Brusnev was born into the family of a cossack cornet. He was active in the revolutionary movement from 1881. He completed the St. Petersburg Technological Institute in 1891. In 1889 he united students of Marxist inclinations from the technological, forestry, and mining institutes and the University of St. Petersburg with workers’ circles which had been previously connected with D. Blagoev’s and P. V. Tochisskii’s groups. Brusnev was the head of the committee that directed the organization’s work. He also took charge of the circles’ supply of illegal literature and books for independent study, organized a newspaper printed by hectograph, and issued several proclamations. During 1890-91 he participated in the presentation of an address to N. V. Shelgunov from workers and in a demonstration at Shelgunov’s funeral, and he organized the celebration of the first May Day in Russia.

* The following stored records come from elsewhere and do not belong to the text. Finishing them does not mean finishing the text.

Calculated properties

| compound | case | method | remark | result |
|---|---|---|---|---|
| a-InGaZnO$_4$ (low density, 5.24 g/cc) | O atom (bonded to 1 In, 1 Ga and 1 Zn; 3.20 Å from the defect) at interstitial H (charge +1; as a hydroxyl; nearest metals Zn at 2.7 Å, Zn at 2.7 Å, Zn at 2.7 Å, Zn at 3.5 Å and In at 3.8 Å) | r²SCAN | not checked against measurements; a learned potential made the glass; without the cell's charged background, about 0.2 eV higher per unit of positive charge; with the core hole its sign may differ | ΔE$_B$(O 1s, initial state) with respect to the pristine-film O average 0.03 eV; O 1s binding energy shift in the initial-state approximation, relative to the same atom without the defect 0.11 eV |
| amorphous In-Ga-Zn oxide (In:Ga:Zn = 1:1:2) | O atom (bonded to 1 In and 3 Zn; 3.94 Å from the defect) at interstitial H (charge -1; as a hydroxyl; nearest metals Zn at 2.3 Å, In at 2.5 Å, In at 2.8 Å, Zn at 2.8 Å and Ga at 3.1 Å) | r²SCAN | not checked against measurements; a learned potential made the glass; it may ionize in a larger cell; metals trap two of the electrons, and in HSE06 such forms are almost never as stable as charge +1; includes a lasting rearrangement of the glass; without the cell's charged background, about 0.2 eV higher per unit of positive charge; with the core hole its sign may differ | ΔE$_B$(O 1s, initial state) with respect to the pristine-film O average 0.67 eV; O 1s binding energy shift in the initial-state approximation, relative to the same atom without the defect 0.17 eV |
| amorphous In-Ga oxide (In:Ga = 2:1) | O atom (neighbours Ga at 1.83 Å (which has 4 O), In at 2.12 Å (6 O), In at 2.18 Å (6 O)), defect-free, quenched sample 1 | r²SCAN | not checked against measurements; a learned potential made the glass | ΔE$_B$(O 1s, initial state) with respect to the pristine-film O average -0.36 eV |
| amorphous In-Zn-O with In:Zn = 1:5 | O atom (of a hydroxyl; neighbours Zn at 2.04 Å (which has 5 O), In at 2.14 Å (5 O), Zn at 2.14 Å (4 O); H at 1.017 Å; 1.02 Å from the defect) at interstitial H (charge -1; as a hydroxyl; nearest metals Zn at 2.3 Å, Zn at 2.3 Å, In at 2.5 Å, Zn at 2.6 Å and Zn at 2.6 Å) | r²SCAN | not checked against measurements; a learned potential made the glass; it may ionize in a larger cell; metals trap two of the electrons, and in HSE06 such forms are almost never as stable as charge +1; includes a lasting rearrangement of the glass; without the cell's charged background, about 0.2 eV higher per unit of positive charge; with the core hole its sign may differ | ΔE$_B$(O 1s, initial state) with respect to the pristine-film O average 0.64 eV; O 1s binding energy shift in the initial-state approximation, relative to the same atom without the defect 0.75 eV |
| amorphous 4:2:3 indium-gallium-zinc oxide | O atom (bonded to 2 In and 1 Zn; 3.92 Å from the defect) at an O vacancy holding two H (charge +2; as one H on metal and a hydroxyl; the missing O was bonded to 1 In, 1 Ga and 2 Zn; nearest metals Ga at 1.8 Å, Zn at 2.1 Å, In at 2.5 Å, Zn at 2.9 Å and Zn at 3.5 Å) | r²SCAN | not checked against measurements; a learned potential made the glass; without the cell's charged background, about 0.2 eV higher per unit of positive charge; with the core hole its sign may differ | ΔE$_B$(O 1s, initial state) with respect to the pristine-film O average 0.29 eV; O 1s binding energy shift in the initial-state approximation, relative to the same atom without the defect 0.14 eV |
| amorphous 4:1:1 indium-gallium-zinc oxide | O atom (bonded to 2 In and 2 Ga; 2.62 Å from the defect) at interstitial H (charge -1; as a hydroxyl; nearest metals Zn at 2.2 Å, In at 2.4 Å, In at 2.6 Å, Ga at 2.7 Å and Zn at 3.2 Å) | r²SCAN | not checked against measurements; a learned potential made the glass; the structure isn't a minimum in HSE06; metals trap two of the electrons, and in HSE06 such forms are almost never as stable as charge +1; includes a lasting rearrangement of the glass; without the cell's charged background, about 0.2 eV higher per unit of positive charge; with the core hole its sign may differ | ΔE$_B$(O 1s, initial state) with respect to the pristine-film O average 0.49 eV; O 1s binding energy shift in the initial-state approximation, relative to the same atom without the defect 0.34 eV |
| amorphous In$_2$O$_3$ | O atom (bonded to 4 In; 2.85 Å from the defect) at interstitial H (charge -1; as a hydroxyl; nearest metals In at 2.6 Å, In at 2.7 Å, In at 2.8 Å, In at 2.9 Å and In at 3.0 Å) | r²SCAN | not checked against measurements; a learned potential made the glass; metals trap two of the electrons, and in HSE06 such forms are almost never as stable as charge +1; includes a lasting rearrangement of the glass; without the cell's charged background, about 0.2 eV higher per unit of positive charge; with the core hole its sign may differ | ΔE$_B$(O 1s, initial state) with respect to the pristine-film O average -0.31 eV; O 1s binding energy shift in the initial-state approximation, relative to the same atom without the defect -0.52 eV |
| amorphous 2:2:1 indium-gallium-zinc oxide | O atom (bonded to 1 In, 2 Ga and 1 Zn; 3.06 Å from the defect) at interstitial H (charge -1; as a hydroxyl; nearest metals Zn at 2.3 Å, Zn at 2.4 Å, Ga at 2.7 Å, Zn at 2.7 Å and Ga at 2.7 Å) | r²SCAN | not checked against measurements; a learned potential made the glass; the structure isn't a minimum in HSE06; metals trap two of the electrons, and in HSE06 such forms are almost never as stable as charge +1; without the cell's charged background, about 0.2 eV higher per unit of positive charge; with the core hole its sign may differ | ΔE$_B$(O 1s, initial state) with respect to the pristine-film O average -0.18 eV; O 1s binding energy shift in the initial-state approximation, relative to the same atom without the defect -0.21 eV |
| amorphous In-Ga oxide (In:Ga = 1:1) | O atom (bonded to 1 In and 2 Ga; 3.47 Å from the defect) at interstitial H (charge +1; as a hydroxyl; nearest metals In at 2.7 Å, Ga at 2.7 Å, In at 2.7 Å, Ga at 2.8 Å and In at 2.9 Å) | r²SCAN | not checked against measurements; a learned potential made the glass; includes a lasting rearrangement of the glass; without the cell's charged background, about 0.2 eV higher per unit of positive charge; with the core hole its sign may differ | ΔE$_B$(O 1s, initial state) with respect to the pristine-film O average 0.27 eV; O 1s binding energy shift in the initial-state approximation, relative to the same atom without the defect -0.12 eV |
| amorphous Ga2O3 | O atom (bonded to 3 Ga; 2.91 Å from the defect) at interstitial H (charge +1; as a hydroxyl; nearest metals Ga at 2.5 Å, Ga at 2.7 Å, Ga at 2.8 Å, Ga at 2.8 Å and Ga at 2.8 Å) | r²SCAN | not checked against measurements; a learned potential made the glass; without the cell's charged background, about 0.2 eV higher per unit of positive charge; with the core hole its sign may differ | ΔE$_B$(O 1s, initial state) with respect to the pristine-film O average 0.23 eV; O 1s binding energy shift in the initial-state approximation, relative to the same atom without the defect 0.10 eV |
| amorphous In-Zn-O with In:Zn = 1:3 | O atom (bonded to 1 In and 3 Zn; 3.72 Å from the defect) at interstitial H (charge +1; as a hydroxyl; nearest metals Zn at 2.4 Å, Zn at 2.4 Å, Zn at 2.4 Å, In at 2.5 Å and In at 2.7 Å) | r²SCAN | not checked against measurements; a learned potential made the glass; without the cell's charged background, about 0.2 eV higher per unit of positive charge; with the core hole its sign may differ | ΔE$_B$(O 1s, initial state) with respect to the pristine-film O average -0.04 eV; O 1s binding energy shift in the initial-state approximation, relative to the same atom without the defect 0.10 eV |
| amorphous In-Ga-Zn oxide (In:Ga:Zn = 5:1:6) | O atom (bonded to 4 In; 2.68 Å from the defect) at an O vacancy (charge 0; the missing O was bonded to 3 In and 1 Zn; nearest metals In at 1.5 Å, Zn at 1.8 Å, In at 2.3 Å, In at 2.9 Å and Zn at 3.3 Å) | r²SCAN | not checked against measurements; a learned potential made the glass; with the core hole its sign may differ | ΔE$_B$(O 1s, initial state) with respect to the pristine-film O average 0.15 eV; O 1s binding energy shift in the initial-state approximation, relative to the same atom without the defect -0.02 eV |
| amorphous 5:1:3 indium-gallium-zinc oxide | O atom (bonded to 3 In and 1 Zn; 2.83 Å from the defect) at interstitial H (charge +1; as a hydroxyl; nearest metals Zn at 2.3 Å, Zn at 2.6 Å, In at 2.6 Å, In at 2.6 Å and Ga at 2.8 Å) | r²SCAN | not checked against measurements; a learned potential made the glass; without the cell's charged background, about 0.2 eV higher per unit of positive charge; with the core hole its sign may differ | ΔE$_B$(O 1s, initial state) with respect to the pristine-film O average 0.08 eV; O 1s binding energy shift in the initial-state approximation, relative to the same atom without the defect -0.02 eV |
| amorphous 3:1:1 indium-gallium-zinc oxide | O atom (bonded to 2 In, 1 Ga and 1 Zn; 3.69 Å from the defect) at interstitial H (charge -1; as a hydroxyl; nearest metals Zn at 2.3 Å, Zn at 2.4 Å, Ga at 2.5 Å, Ga at 2.6 Å and In at 2.6 Å) | r²SCAN | not checked against measurements; a learned potential made the glass; it may ionize in a larger cell; metals trap two of the electrons, and in HSE06 such forms are almost never as stable as charge +1; without the cell's charged background, about 0.2 eV higher per unit of positive charge; with the core hole its sign may differ | ΔE$_B$(O 1s, initial state) with respect to the pristine-film O average 0.54 eV; O 1s binding energy shift in the initial-state approximation, relative to the same atom without the defect 0.02 eV |
| non-crystalline ZrO$_2$ confined between the (001) faces of two TiN electrodes | model's only O atom bonded to five Zr in the amorphous ZrO2 in a stack | PBEsol on r²SCAN geometries | atoms' shifts narrowly missed their lab check; one small model of the interface; the stack has a lower, rebuilt form; the shift's zero is unsure by a few tenths of an eV | initial-state O 1s binding-energy shift (relative to the mean line 3 to 5.5 Å from the metal in the amorphous ZrO2) -0.30 eV |
| amorphous In-Ga oxide (In:Ga = 3:1) | O atom (bonded to 4 In; 3.35 Å from the defect) at an O vacancy (charge +2; the missing O was bonded to 4 In and 1 Ga; nearest metals Ga at 2.2 Å, In at 2.2 Å, In at 2.4 Å, In at 2.5 Å and In at 2.6 Å) | r²SCAN | not checked against measurements; a learned potential made the glass; includes a lasting rearrangement of the glass; without the cell's charged background, about 0.2 eV higher per unit of positive charge; with the core hole its sign may differ | ΔE$_B$(O 1s, initial state) with respect to the pristine-film O average 0.34 eV; O 1s binding energy shift in the initial-state approximation, relative to the same atom without the defect 0.23 eV |
| amorphous 1:1:4 indium-gallium-zinc oxide | O atom (bonded to 1 In, 1 Ga and 1 Zn; 2.72 Å from the defect) at an O vacancy holding one H (charge -1; as H on metal; the missing O was bonded to 1 Ga and 2 Zn; nearest metals Ga at 1.9 Å, Zn at 2.0 Å, Zn at 2.5 Å, Zn at 3.5 Å and Zn at 3.6 Å) | r²SCAN | not checked against measurements; a learned potential made the glass; metals trap two of the electrons, and in HSE06 such forms are almost never as stable as charge +1; includes a lasting rearrangement of the glass; without the cell's charged background, about 0.2 eV higher per unit of positive charge; with the core hole its sign may differ | ΔE$_B$(O 1s, initial state) with respect to the pristine-film O average -0.33 eV; O 1s binding energy shift in the initial-state approximation, relative to the same atom without the defect 0.04 eV |
| amorphous 2:1:1 indium-gallium-zinc oxide | O atom (bonded to 2 In and 1 Zn; to 2 In, 1 Ga and 1 Zn without the defect; 2.59 Å from the defect) at interstitial H (charge +1; as a hydroxyl; nearest metals Ga at 2.5 Å, In at 2.7 Å, In at 3.0 Å, In at 3.3 Å and Zn at 3.5 Å) | r²SCAN | not checked against measurements; a learned potential made the glass; without the cell's charged background, about 0.2 eV higher per unit of positive charge; with the core hole its sign may differ | ΔE$_B$(O 1s, initial state) with respect to the pristine-film O average -0.25 eV; O 1s binding energy shift in the initial-state approximation, relative to the same atom without the defect -0.02 eV |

From 1891, Brusnev worked as a technologist in the Moscow workshops of the Moscow-Brest railroad, founded new social democratic circles, and established connections with circles in Tula, Nizhny Novgorod, Kharkov, and Kiev and with Plekhanov’s group, Liberation of Labor, from which he obtained a large supply of illegal literature. Arrested in April 1892, he spent four years in prison and was then exiled to Yakutia. From 1901 he took part in a Russian arctic expedition; he returned to St. Petersburg in 1904. He joined the Engineers’ Union, a social democratic group. In 1907, Brusnev was among the electors to the State Duma from the left bloc (Bolsheviks and Socialist Revolutionaries). Subsequently, he retired from political activity.

WORKS

“Vozniknovenie pervykh sotsial-demokraticheskikh organizatsii (vospominaniia).” Proletarskaia revoliutsiia, 1923, no. 2.